There’s something sad about that erasure of potential and of humanity. But it also allowed Heche to become something more interesting. Not everyone is built for the sort of sanding-down of personality and humanity it takes to become an everything-to-everyone star; Anne Heche’s shrewd, resourceful supporting work in the film “Birth,” for instance, isn’t the sort of thing a major star would do. And yet it’s marvelous, with the audience perennially sensing that Heche knows things about her character that she’s holding in reserve until the right moment.
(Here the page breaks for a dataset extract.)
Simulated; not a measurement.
{"formula": "La4BBr5", "space_group": "C2/m", "property": "orbital make-up of the electronic states", "method": {"name": "r²SCAN+rVV10, with Löwdin's projections of the states", "program": "our DFT code", "known_error": "In our tests on 61 crystals, our DFT code and VASP agreed within 0.05 eV on a centre and 1 point on a share nine times in ten, but another choice of orbitals often changes a share by 10 to 60% of itself, and typically moves a centre by 0.1 eV, or by 0.3 for an early metal's d and 0.7 for a metal's p."}, "notes": ["Our DFT code projects the states on free atoms' orbitals, made orthogonal by Löwdin's method, and our own script averages over energy, so counts and shares are approximate.", "A shell's centre is the mean energy of the middle 80% of its filled states, over all its element's atoms, and its marks are the means around their 10% and 90% points. Its count includes its share of the bonds, so a formally empty shell has one too.", "Energies are from the Fermi level, and states are counted down to −12 eV, or −17 for La 5d, B 2p and Br 4p. A shell may have gaps between its marks, so its centre is a mean and needn't be a level. Weight in a distant band can pull a mark far out, and the centre too.", "Densities of states are of both spins, and are converged to about 5%, except beside narrow peaks and in dips. Those at the Fermi level are averaged over about 0.1 eV, so beside a steep edge they take in its tail.", "The rest of the states lies in shells that aren't named, such as most elements' outer s, or in no orbital, as between the atoms. Most metals' empty p shells aren't projected on, so their neighbours' counts and shares take in part of that weight.", "The d shell of La is wide enough to take in part of the neighbours' states, so its weight in the filled states and at the Fermi level can be too high.", "The f shell of La is empty in the free atom, so its count is mixed in from other states, and its weight in the filled states and at the Fermi level depends much on the projection.", "These states are calculated without spin–orbit coupling, which would split Br 4p."], "values": {"filled_shells": {"La 5d": {"electrons_per_atom": 1.9, "centre_eV": -2.58, "lower_mark_eV": -5.9, "upper_mark_eV": -0.2}, "La 4f": {"electrons_per_atom": 0.1, "centre_eV": -2.62, "lower_mark_eV": -5.4, "upper_mark_eV": -0.3}, "B 2p": {"electrons_per_atom": 2.4, "centre_eV": -0.97, "lower_mark_eV": -1.3, "upper_mark_eV": -0.6}, "Br 4p": {"electrons_per_atom": 5.3, "centre_eV": -5.16, "lower_mark_eV": -6.0, "upper_mark_eV": -4.4}}, "states_at_the_fermi_level_per_eV_per_atom": 0.49, "mean_states_per_eV_per_atom_in_ranges_from_the_fermi_level": {"−1.5 to 0 eV": 0.52, "−0.3 to 0 eV": 0.39, "0 to 0.3 eV": 0.53, "0 to 1.5 eV": 0.75}, "shares_at_the_fermi_level_percent": {"La 5d": 84, "La 4f": 6, "Br 4p": 4, "B 2p": 3, "the rest": 3}, "states_at_the_fermi_level_per_eV_per_atom_of_its_element": {"La 5d": 1.04, "La 4f": 0.078, "B 2p": 0.14, "Br 4p": 0.044}}, "structure": {"cell": {"a": 18.627, "b": 4.163, "c": 8.479, "beta": 105.07}, "sites": [["La", "4i", 0.1497, 0, 0.0846], ["La", "4i", 0.5015, 0, 0.2192], ["B", "2a", 0, 0, 0], ["Br", "2c", 0, 0, 0.5], ["Br", "4i", 0.33, 0, 0.1715], ["Br", "4i", 0.3287, 0, 0.6468]], "relaxed_in": "r²SCAN+rVV10", "starting_structure": "a calculated one from the Open Quantum Materials Database"}, "ground_state": {"method": "r²SCAN+rVV10", "program": "our DFT code", "energy_above_hull_meV_per_atom": 25, "magnetic_order": "none"}, "notes_on_the_results": {"notes": ["Within 1.5 eV of the Fermi level the density of states, per eV and atom and averaged over about 0.1 eV, is highest (3.15) at the upper end of that range. Within 1.5 eV of the Fermi level it is lowest (0.11) at the lower end of that range."]}, "run_times": {"this_property": ["Our DFT code, r²SCAN+rVV10 single point with density of states (10 atoms, 405 k-points, 2,048-point k-mesh for the density of states): 2.1 min on 16 vCPUs (Intel Xeon)."]}}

And Heche lacked the reserve and restraint that the peers who outran her in the industry had learned — what a remarkable thing. In trying to find video of her big Barbara Walters interview, I stumbled upon a 2011 “The View” appearance in which Heche was promoting “Cedar Rapids.” Within the first two minutes, she’s asked about preparing a bikini scene in the film: “Starve yourself!” she replies. “Every girl who asks me how did you get thin, I didn’t eat! What do you mean?” She goes on to clarify that she’s not intending to promote disordered eating; what she’s trying to do, in a manner that has the awkwardness and the touching sudden clarity of real life, is to convey what it feels like to be her, what it takes to do the job of being a woman in public.
That was Heche’s way. It could be perceived as a slight against a talented performer to cite their “Dancing With the Stars” stint, but I found her time on the series in 2020 exhilarating, not for her natural gifts on the floor but for her eagerness to, each time, treat the paso doble as a potential reinvention. She had a seeming allergy to treating herself as above the show, even as some of her fans might have wondered what exactly she was doing there. And recent attempts by Heche to explain what dating DeGeneres had been like (not good for Heche!) glimmered with an un-media-trainable candor.
Now she leaves us, once again chased out by dark speculation. It should not be discounted that Heche’s last days carry with them collateral damage; the anonymous person into whose life she collided probably doesn’t care that much about Heche’s achievements and setbacks. But it’s possible to feel terrible about that and, in considering the work of a person who opted for a public life, emerge with another set of regrets. Anne Heche had a talent for letting the world see what was going on with her characters onscreen; she was kept from achieving what she might have by an industry that couldn’t deal with her sexuality, let alone her inner turmoil. And her seeming desire to be understood, to make herself known as a way of knowing herself, was a striking perennial reminder that, even as perfection would be simpler, performers are, that they must be, fallible — that they are, with all the mess that comes along with it, human beings.